Move is a victory for animal welfare and food safety
May 13, 2013

NEW YORK—The ASPCA® (The American Society for the Prevention of Cruelty to Animals®) is hailing today's decision by Tennessee Governor Bill Haslam to veto Senate Bill (SB) 1248/House Bill (HB) 1191 as a victory for animal welfare and consumer safety. If signed into law, this dangerous anti-whistleblower/ag-gag legislation would have suppressed whistleblowers and protected animal abusers instead of working to prevent such mistreatment.

"SB 1248/HB 1191 would have had disastrous results for Tennessee's animals by providing protections for those who would harm them," said Sherry Rout, state legislative director of ASPCA Government Relations for the Southern region, and Tennessee resident. "We thank Governor Haslam for listening to the citizens of Tennessee and preventing this harmful and unnecessary bill from becoming law."

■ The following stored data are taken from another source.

S2SeTe3Zr3 (R3) by r2SCAN+D3(BJ) => reflectance R at λ = 589 nm 37.59 %, n(589 nm) 2.137, extinction coefficient k at 589 nm 1.964, n(193 nm) 1.546, extinction coefficient k at 193 nm 1.482
Mg4NiPd2Ag (R-3m) by DFT-r2SCAN => reflectance R at λ = 589 nm 69.30 %, n(589 nm) 1.367, extinction coefficient k at 589 nm 3.494, n(193 nm) 0.984, extinction coefficient k at 193 nm 1.312
ZrCuGe (zirconium copper germanide) (P4/nmm) by N12 => reflectance R at λ = 589 nm 49.92 %, n(589 nm) 3.624, extinction coefficient k at 589 nm 2.750, n(193 nm) 2.129, extinction coefficient k at 193 nm 2.465
intermetallic V3Re5 (P4/mmm) by DFT-PBEsol (remark: doubtful: two programs disagree under PBEsol) => reflectance R at λ = 589 nm 50.34 %, extinction coefficient k at 589 nm 2.584, extinction coefficient k at 193 nm 2.708
Hf2C3 (Cmcm), on the lattice of Hf2B3 by DFT-PBEsol => reflectance R at λ = 589 nm 54.12 %, n(589 nm) 3.548, extinction coefficient k at 589 nm 3.201, n(193 nm) 1.872, extinction coefficient k at 193 nm 2.232
L12 Al3Nb by MVS => reflectance R at λ = 589 nm 60.11 %, n(589 nm) 1.330, extinction coefficient k at 589 nm 2.812, n(193 nm) 2.429, extinction coefficient k at 193 nm 2.748
Pd4Au5 (C2/m) by DFT-PBEsol => reflectance R at λ = 589 nm 62.11 %, extinction coefficient k at 193 nm 1.571
ZnIn2SnSb4 (Pmm2) by SOGGA => reflectance R at λ = 589 nm 42.03 %, n(589 nm) 3.968, extinction coefficient k at 589 nm 1.642, n(193 nm) 0.711, extinction coefficient k at 193 nm 2.045
intermetallic Sc5IrIn4 (P4/mmm) by DFT-PBEsol => reflectance R at λ = 589 nm 54.07 %, n(589 nm) 3.158, extinction coefficient k at 589 nm 3.196, n(193 nm) 0.766, extinction coefficient k at 193 nm 2.317
CaFe7O12 (calcium iron oxide) (Im-3) by DFT-r2SCAN (remark: not the ground state; doubtful) => reflectance R at λ = 589 nm 16.18 %, n(589 nm) 1.987, extinction coefficient k at 589 nm 0.748, n(193 nm) 1.627, extinction coefficient k at 193 nm 1.164
intermetallic Au6InSn (Cmmm), +1.5% shear strain between [100] and [010] by DFT-PBEsol => reflectance R at λ = 589 nm 73.79 %, n(589 nm) 1.879, extinction coefficient k at 589 nm 4.515, n(193 nm) 1.099, extinction coefficient k at 193 nm 1.842
BiInS3Sb2Te3 (Pm) by rev-vdW-DF2 => reflectance R at λ = 589 nm 60.41 %, n(589 nm) 4.595, extinction coefficient k at 589 nm 3.889, n(193 nm) 1.394, extinction coefficient k at 193 nm 1.482
intermetallic CrRh2Pb (I4/mmm) by revTPSS => reflectance R at λ = 589 nm 64.84 %, n(589 nm) 3.934, extinction coefficient k at 589 nm 4.518, n(193 nm) 1.608, extinction coefficient k at 193 nm 1.948
intermetallic Li8Hg (I4/mmm) by DFT-PBEsol => reflectance R at λ = 589 nm 86.32 %, n(589 nm) 0.410, extinction coefficient k at 589 nm 3.162, n(193 nm) 0.614, extinction coefficient k at 193 nm 0.886
Sc4AlInSi4 (scandium aluminum indium silicide) (P4/m) by DFT-PBEsol => reflectance R at λ = 589 nm 52.96 %, n(589 nm) 3.963, extinction coefficient k at 589 nm 3.011, n(193 nm) 1.427, extinction coefficient k at 193 nm 2.657
PbRhO3 (lead rhodium oxide) (P63/mmc) by TPSS => reflectance R at λ = 589 nm 24.14 %, n(589 nm) 2.666, extinction coefficient k at 589 nm 0.786, n(193 nm) 1.442, extinction coefficient k at 193 nm 2.208
CaRuPtSi2 (calcium ruthenium platinum silicide) (I-4m2) by DFT-PBEsol => reflectance R at λ = 589 nm 52.81 %, n(589 nm) 2.597, extinction coefficient k at 589 nm 3.012, n(193 nm) 1.911, extinction coefficient k at 193 nm 1.822
C6Si3Ti2V (P3m1), +2% uniaxial strain along [11-20] by r2SCAN+rVV10 => reflectance R at λ = 589 nm 36.33 %, n(589 nm) 3.876, extinction coefficient k at 589 nm 0.760, n(193 nm) 1.748, extinction coefficient k at 193 nm 1.838
Mg3LiAg2 (P4/mmm) by DFT-r2SCAN => reflectance R at λ = 589 nm 58.93 %, n(589 nm) 2.262, extinction coefficient k at 589 nm 3.375, n(193 nm) 0.464, extinction coefficient k at 193 nm 1.321
Ir4CoAl5 (P4/mmm), -1.2% biaxial strain in the (001) plane by DFT-r2SCAN => reflectance R at λ = 589 nm 46.41 %, n(589 nm) 2.925, extinction coefficient k at 589 nm 2.535, n(193 nm) 2.297, extinction coefficient k at 193 nm 1.367
Hg4SSe3 (Cc) by HSE12 (remark: doubtful: the cells may differ in a second way, such as a distortion that only some of them made, so their differences needn't come from the stated change) => reflectance R at λ = 589 nm 24.98 %
HfPdNiAl (P63mc) by DFT-PBEsol => reflectance R at λ = 589 nm 41.02 %, n(589 nm) 3.243, extinction coefficient k at 589 nm 1.998, n(193 nm) 1.758, extinction coefficient k at 193 nm 2.022
MoCl3 (molybdenum chloride) (Pm-3m), at 1.5 GPa by SCAN => reflectance R at λ = 589 nm 33.67 %, n(589 nm) 0.324, extinction coefficient k at 589 nm 0.450, n(193 nm) 2.229
intermetallic Ti5Co4Al (P4/mmm) by DFT-r2SCAN => reflectance R at λ = 589 nm 49.21 %, n(589 nm) 4.160, extinction coefficient k at 589 nm 2.478, n(193 nm) 1.217, extinction coefficient k at 193 nm 2.228
Lu2O3 (lutetium oxide) (Cmcm), -3% biaxial strain in the (010) plane by DFT-r2SCAN => reflectance R at λ = 589 nm 13.68 %, n(589 nm) 2.174, extinction coefficient k at 589 nm 0.000, n(193 nm) 2.575, extinction coefficient k at 193 nm 0.452; vs measured: unstrained Lu2O3 (Ia-3): refractive index = 1.91 (polycrystal, at 1060 nm, prism method)
cubic Al3Ti, +0.75% biaxial strain in the (001) plane by WC => reflectance R at λ = 589 nm 52.25 %, n(589 nm) 3.270, extinction coefficient k at 589 nm 3.027, n(193 nm) 0.669, extinction coefficient k at 193 nm 3.053
HfTa4C3N (Cm), +0.5% uniaxial strain along [100] by DFT-r2SCAN => reflectance R at λ = 589 nm 59.12 %, n(589 nm) 3.284, extinction coefficient k at 589 nm 3.712, n(193 nm) 2.138, extinction coefficient k at 193 nm 1.829
Pt2Ni (P-3m1) by SOGGA11 => reflectance R at λ = 589 nm 72.26 %, n(589 nm) 2.222, extinction coefficient k at 589 nm 4.654, n(193 nm) 1.512, extinction coefficient k at 193 nm 1.383
Ca2HfNbSe6 (calcium hafnium niobium selenide) (P4/mmm) by DFT-PBEsol => reflectance R at λ = 589 nm 36.60 %, n(589 nm) 2.464, extinction coefficient k at 589 nm 1.883, n(193 nm) 1.652, extinction coefficient k at 193 nm 1.711
Ir3Al (I4/mcm) by DFT-r2SCAN => reflectance R at λ = 589 nm 57.20 %, n(589 nm) 3.796, extinction coefficient k at 589 nm 3.532, n(193 nm) 1.674, extinction coefficient k at 193 nm 1.846
Ba2FePbS6 (barium iron lead sulfide) (P4/mmm) by SCAN => reflectance R at λ = 589 nm 40.86 %, n(589 nm) 1.659, extinction coefficient k at 589 nm 2.038, n(193 nm) 1.796, extinction coefficient k at 193 nm 1.492
Bi2LaAlO6 (P4/mmm) by DFT-r2SCAN => reflectance R at λ = 589 nm 40.07 %, n(589 nm) 3.948, extinction coefficient k at 589 nm 1.367, n(193 nm) 0.545, extinction coefficient k at 193 nm 1.054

This legislation would have suppressed whistleblower investigations on farms, which have been extremely successful in documenting the inhumane treatment of animals, uncovering crucial health and welfare information, and spurring many groundbreaking reforms. If this bill had become law, these types of investigations—such as the one last year that revealed the gruesome practice of beating and soring Tennessee Walking Horses—would have remained hidden from the public.

"This bill would have placed a veil over animal welfare and food safety in the state and suppressed whistleblowers from exposing potential harms," added Suzanne McMillan, director of the ASPCA’s Farm Animal Welfare Campaign. "We hope the action taken today by Governor Haslam will encourage industry to directs its energy toward achieving accountability for those who are inflicting abuse on animals and putting consumers at risk, rather than coming up with creative ways to cover up these problems."

SB 1248 was introduced in February by Senator Dolores Gresham. A companion bill in the House, HB 1191 sponsored by Representative Andy Holt, was also introduced in February. Last week, Tennessee's Attorney General called the legislation "constitutionally suspect under the First Amendment on three grounds," and also stated that the bill could violate a person’s Fifth Amendment right against self-incrimination.

In a 2012 nationwide poll commissioned by the ASPCA, it was revealed that 71 percent of Americans support undercover investigative efforts by animal welfare organizations to expose animal abuse on industrial farms, and 64 percent oppose making such efforts illegal. Additionally, 94 percent of Americans feel that it is important to have measures in place to ensure that food coming from farm animals is safe for people to eat, and 94 percent agree that animals raised for food on farms deserve to be free from abuse and cruelty.

In addition to Tennessee, anti-whistleblower/ag-gag legislation has been introduced this year in Arkansas, California, Indiana, Nebraska, New Hampshire, New Mexico, North Carolina, Pennsylvania, Vermont and Wyoming. No bills have been successful. The ASPCA is working to oppose these bills in all the states where they have been proposed. In addition, a multitude of national groups representing a wide array of public interests have joined animal welfare organizations in opposing this type of legislation.